#### [Problem requirements]
Answer these questions using the Srebrenica commemoration article below:
1. How many victims were buried at Potocari during the commemoration?
2. How many body bags filled with human bones are still awaiting identification?
3. How far from Srebrenica is the village of Kamenica?

#### [Supplied passage]
11th ANNIVERSARY OF SREBRENICA MASSACRE COMMEMORATED
11th ANNIVERSARY OF THE MASSACRE
- DO NOT FORGET! -
- DO NOT FORGET! -
"Exactly half a century after the end of World War II we allowed genocide to take place under our eyes. We failed the victims of this genocide in life and we will fail them in death unless we ensure that the remains of each and every one of them are buried with dignity, and that the perpetrators - each and every one of them - are brought to justice," the international community's High Representative to Bosnia, German diplomat Christian Schwarz- Schilling said in his message to honour the Srebrenica victims.
SREBRENICA - More than 40,000 mourners gathered Tuesday in the eastern Bosnian village of Potocari, near the town of Srebrenica, for the burial of 505 victims - aged 15 to 78 - of the 1995 massacre.
Mourners gathered Tuesday in the eastern Bosnian village of Potocari, near the town of Srebrenica, for the burial of 505 victims of the 1995 massacre in that town.
During a commemoration titled 'Do Not Forget!' which marked the 11th anniversary of the massacre, 505 caskets wrapped in green were laid in fresh graves next to nearly 2,000 victims of the Srebrenica massacre buried in the Potocari Memorial Centre during the last three years.
Bosnian Serb troops massacred over 8,100 Bosniak men after capturing the former eastern Bosniak enclave of Srebrenica on 11 July 1995, during the 1992-1995 war in Bosnia-Herzegovina. There are still more than 3,500 body bags filled with human bones awaiting identification.
Meanwhile, new Srebrenica victims were being unearthed at one of the largest mass graves discovered last month in the village of Kamenica, some 30 kilometers from Srebrenica. Among them - body remains of children; the youngest victim was a 10 year old girl.
Less than one third of the missing Srebrenica men and underage boys have been exhumed and identified from 64 mass graves in eastern Bosnia.
'I finally found him and now I am losing him again,' an old woman cried while embracing the casket containing the bones of her son.
A younger woman caressed a casket as relatives stood next to her.

#### [Record excerpts]
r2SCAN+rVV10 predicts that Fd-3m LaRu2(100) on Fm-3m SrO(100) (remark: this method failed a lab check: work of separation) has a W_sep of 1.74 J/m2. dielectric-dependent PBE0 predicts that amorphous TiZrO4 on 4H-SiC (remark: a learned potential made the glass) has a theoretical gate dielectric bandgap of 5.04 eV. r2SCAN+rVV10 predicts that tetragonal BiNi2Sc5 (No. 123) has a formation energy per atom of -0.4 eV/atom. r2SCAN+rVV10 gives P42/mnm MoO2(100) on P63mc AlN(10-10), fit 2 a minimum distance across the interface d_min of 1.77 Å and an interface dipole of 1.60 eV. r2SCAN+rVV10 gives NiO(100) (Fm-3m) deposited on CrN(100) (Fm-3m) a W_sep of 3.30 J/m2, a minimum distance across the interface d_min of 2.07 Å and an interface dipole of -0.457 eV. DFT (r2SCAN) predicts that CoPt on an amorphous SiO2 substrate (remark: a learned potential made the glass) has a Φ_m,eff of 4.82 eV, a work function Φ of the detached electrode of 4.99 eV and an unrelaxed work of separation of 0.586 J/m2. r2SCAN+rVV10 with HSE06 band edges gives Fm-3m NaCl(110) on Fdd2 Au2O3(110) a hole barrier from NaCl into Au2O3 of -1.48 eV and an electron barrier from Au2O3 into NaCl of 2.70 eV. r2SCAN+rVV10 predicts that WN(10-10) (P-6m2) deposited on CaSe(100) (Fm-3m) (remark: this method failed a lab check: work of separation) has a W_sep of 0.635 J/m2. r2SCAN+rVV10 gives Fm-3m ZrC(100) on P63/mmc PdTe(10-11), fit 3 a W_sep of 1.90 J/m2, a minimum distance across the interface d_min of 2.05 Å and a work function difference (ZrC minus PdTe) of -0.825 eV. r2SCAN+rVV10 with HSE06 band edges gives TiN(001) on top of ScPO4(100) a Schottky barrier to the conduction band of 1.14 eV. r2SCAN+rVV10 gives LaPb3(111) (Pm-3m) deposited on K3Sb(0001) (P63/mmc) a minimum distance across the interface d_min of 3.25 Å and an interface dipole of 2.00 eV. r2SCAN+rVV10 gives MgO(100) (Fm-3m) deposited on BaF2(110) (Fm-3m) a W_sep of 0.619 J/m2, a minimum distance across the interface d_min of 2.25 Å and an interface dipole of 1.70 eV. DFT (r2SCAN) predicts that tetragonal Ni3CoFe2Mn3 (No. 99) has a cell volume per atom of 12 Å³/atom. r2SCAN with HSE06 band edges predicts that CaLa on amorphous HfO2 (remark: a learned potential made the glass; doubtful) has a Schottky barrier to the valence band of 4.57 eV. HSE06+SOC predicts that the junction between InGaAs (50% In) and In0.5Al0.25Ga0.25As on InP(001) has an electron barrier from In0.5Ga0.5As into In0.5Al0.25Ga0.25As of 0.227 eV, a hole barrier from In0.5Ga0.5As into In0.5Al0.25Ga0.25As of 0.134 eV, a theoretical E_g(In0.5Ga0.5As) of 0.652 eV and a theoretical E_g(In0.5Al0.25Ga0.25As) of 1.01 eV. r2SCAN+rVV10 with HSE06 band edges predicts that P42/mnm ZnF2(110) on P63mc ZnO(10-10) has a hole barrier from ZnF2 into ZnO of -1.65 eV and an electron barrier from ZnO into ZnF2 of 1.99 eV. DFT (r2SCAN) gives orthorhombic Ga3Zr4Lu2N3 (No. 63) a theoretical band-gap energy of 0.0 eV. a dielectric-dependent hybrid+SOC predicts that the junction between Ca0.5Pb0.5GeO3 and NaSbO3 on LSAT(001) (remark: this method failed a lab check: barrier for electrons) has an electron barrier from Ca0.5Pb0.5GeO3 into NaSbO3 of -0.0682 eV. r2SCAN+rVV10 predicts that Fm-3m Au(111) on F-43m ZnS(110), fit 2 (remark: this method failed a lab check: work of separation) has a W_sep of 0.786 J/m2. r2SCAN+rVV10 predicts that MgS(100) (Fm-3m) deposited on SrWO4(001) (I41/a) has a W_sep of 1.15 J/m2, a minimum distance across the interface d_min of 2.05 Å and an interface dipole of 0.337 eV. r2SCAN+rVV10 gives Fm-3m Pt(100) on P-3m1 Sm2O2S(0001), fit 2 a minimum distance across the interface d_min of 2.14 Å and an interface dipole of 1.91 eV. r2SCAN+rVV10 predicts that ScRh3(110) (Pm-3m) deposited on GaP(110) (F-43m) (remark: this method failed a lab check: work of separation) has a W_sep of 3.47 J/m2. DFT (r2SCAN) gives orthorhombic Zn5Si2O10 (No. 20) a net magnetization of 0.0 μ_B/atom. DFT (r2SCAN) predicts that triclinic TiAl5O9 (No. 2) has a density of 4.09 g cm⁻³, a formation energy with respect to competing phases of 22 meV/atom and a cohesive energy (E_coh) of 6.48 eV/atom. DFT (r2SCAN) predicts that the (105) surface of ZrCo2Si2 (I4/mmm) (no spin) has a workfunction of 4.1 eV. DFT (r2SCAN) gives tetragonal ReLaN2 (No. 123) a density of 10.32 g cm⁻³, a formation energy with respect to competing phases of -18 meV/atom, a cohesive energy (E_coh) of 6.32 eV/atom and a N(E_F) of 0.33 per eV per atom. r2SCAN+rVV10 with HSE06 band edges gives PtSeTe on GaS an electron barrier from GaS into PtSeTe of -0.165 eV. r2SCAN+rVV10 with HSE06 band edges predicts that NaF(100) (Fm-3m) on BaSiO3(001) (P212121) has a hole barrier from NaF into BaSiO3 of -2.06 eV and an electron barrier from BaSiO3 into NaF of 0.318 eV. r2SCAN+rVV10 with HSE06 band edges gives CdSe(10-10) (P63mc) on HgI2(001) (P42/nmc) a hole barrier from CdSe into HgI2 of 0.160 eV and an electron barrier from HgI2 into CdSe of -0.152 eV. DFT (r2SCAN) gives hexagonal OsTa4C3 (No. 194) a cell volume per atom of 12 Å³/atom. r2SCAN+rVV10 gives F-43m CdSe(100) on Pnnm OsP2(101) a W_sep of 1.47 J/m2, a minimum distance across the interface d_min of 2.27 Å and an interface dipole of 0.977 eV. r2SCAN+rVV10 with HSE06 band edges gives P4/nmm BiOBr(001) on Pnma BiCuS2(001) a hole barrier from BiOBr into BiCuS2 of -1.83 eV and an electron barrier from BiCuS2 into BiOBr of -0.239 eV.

* * *

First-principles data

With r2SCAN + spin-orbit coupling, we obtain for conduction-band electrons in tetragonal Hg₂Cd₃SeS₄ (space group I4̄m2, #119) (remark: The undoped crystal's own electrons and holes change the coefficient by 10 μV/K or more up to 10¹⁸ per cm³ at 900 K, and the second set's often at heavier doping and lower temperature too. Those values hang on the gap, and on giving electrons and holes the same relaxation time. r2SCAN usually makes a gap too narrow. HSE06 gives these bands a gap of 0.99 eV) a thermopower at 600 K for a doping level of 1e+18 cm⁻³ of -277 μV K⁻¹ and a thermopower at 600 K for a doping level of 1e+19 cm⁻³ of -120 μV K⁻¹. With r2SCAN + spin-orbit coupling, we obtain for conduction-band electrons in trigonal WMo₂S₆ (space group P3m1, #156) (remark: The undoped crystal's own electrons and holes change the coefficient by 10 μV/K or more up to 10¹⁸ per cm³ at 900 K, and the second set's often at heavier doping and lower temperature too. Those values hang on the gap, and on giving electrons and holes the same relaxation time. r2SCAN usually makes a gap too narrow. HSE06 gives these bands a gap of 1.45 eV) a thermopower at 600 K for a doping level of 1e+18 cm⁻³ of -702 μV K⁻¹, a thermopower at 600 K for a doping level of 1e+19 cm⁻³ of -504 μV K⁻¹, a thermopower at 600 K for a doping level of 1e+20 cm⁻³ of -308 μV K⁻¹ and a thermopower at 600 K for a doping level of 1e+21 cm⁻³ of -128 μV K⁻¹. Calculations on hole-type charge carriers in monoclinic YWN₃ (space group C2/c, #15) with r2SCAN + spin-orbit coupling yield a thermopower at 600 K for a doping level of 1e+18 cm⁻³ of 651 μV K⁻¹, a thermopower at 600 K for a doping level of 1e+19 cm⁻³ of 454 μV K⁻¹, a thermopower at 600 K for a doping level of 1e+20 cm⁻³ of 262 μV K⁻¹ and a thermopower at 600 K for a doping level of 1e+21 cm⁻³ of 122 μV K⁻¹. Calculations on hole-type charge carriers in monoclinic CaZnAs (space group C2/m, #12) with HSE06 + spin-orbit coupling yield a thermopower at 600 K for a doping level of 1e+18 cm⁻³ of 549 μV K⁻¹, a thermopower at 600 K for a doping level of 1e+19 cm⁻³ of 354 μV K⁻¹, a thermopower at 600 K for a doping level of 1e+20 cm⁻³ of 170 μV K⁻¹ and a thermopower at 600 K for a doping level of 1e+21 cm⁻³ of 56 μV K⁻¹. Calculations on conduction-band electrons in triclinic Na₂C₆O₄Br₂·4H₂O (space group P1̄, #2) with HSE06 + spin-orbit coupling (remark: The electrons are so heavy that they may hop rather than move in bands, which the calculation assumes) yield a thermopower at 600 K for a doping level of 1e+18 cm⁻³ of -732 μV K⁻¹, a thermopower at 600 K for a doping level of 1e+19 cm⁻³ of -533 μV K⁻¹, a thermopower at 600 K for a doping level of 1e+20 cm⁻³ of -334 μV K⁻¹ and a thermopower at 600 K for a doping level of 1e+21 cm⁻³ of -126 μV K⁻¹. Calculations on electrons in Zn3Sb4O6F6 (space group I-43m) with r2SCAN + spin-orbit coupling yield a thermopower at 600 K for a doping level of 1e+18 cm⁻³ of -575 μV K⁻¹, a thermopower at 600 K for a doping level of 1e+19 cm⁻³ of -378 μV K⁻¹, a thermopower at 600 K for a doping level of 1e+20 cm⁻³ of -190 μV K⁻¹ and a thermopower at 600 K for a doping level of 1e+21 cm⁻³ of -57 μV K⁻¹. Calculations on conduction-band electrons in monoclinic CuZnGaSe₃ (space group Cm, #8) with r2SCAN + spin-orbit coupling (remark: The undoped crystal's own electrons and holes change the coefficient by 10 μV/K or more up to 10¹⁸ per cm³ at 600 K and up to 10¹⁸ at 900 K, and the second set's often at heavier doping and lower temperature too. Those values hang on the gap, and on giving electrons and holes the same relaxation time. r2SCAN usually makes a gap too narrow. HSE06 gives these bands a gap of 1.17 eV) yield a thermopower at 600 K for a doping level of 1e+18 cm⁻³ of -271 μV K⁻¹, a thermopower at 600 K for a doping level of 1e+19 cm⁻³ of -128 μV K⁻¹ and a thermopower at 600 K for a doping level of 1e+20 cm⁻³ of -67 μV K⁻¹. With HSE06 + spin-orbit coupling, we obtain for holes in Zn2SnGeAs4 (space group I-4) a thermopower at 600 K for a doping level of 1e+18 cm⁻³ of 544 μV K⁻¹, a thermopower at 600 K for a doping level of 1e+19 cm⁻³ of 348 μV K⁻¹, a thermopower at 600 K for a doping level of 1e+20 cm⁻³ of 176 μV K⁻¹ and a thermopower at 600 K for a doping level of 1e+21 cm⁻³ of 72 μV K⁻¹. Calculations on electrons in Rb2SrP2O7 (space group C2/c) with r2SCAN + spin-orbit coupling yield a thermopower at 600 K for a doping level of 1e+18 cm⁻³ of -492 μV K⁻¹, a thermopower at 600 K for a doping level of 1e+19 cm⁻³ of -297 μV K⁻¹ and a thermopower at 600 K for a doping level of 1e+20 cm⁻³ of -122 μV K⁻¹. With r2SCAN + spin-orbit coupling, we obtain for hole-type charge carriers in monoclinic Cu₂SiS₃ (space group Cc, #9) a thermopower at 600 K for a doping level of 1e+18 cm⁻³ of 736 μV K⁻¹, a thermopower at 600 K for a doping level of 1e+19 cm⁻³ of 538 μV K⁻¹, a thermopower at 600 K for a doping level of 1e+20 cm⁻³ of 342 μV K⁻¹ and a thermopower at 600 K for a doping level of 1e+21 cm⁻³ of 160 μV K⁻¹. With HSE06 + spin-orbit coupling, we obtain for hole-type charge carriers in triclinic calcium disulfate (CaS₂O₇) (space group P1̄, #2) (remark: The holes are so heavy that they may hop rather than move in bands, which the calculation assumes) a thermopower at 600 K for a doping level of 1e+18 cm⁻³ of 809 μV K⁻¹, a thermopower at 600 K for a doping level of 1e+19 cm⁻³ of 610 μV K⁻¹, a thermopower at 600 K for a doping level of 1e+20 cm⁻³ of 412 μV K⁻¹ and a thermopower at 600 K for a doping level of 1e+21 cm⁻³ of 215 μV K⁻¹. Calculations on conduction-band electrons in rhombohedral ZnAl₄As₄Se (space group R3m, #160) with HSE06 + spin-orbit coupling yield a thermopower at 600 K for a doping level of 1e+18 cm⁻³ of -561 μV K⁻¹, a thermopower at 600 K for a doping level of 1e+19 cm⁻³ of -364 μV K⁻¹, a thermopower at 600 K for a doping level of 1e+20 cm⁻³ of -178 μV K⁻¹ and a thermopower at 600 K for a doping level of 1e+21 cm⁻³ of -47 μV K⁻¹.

#### [Your solution]
1. 505
2. More than 3,500
3. Some 30 kilometers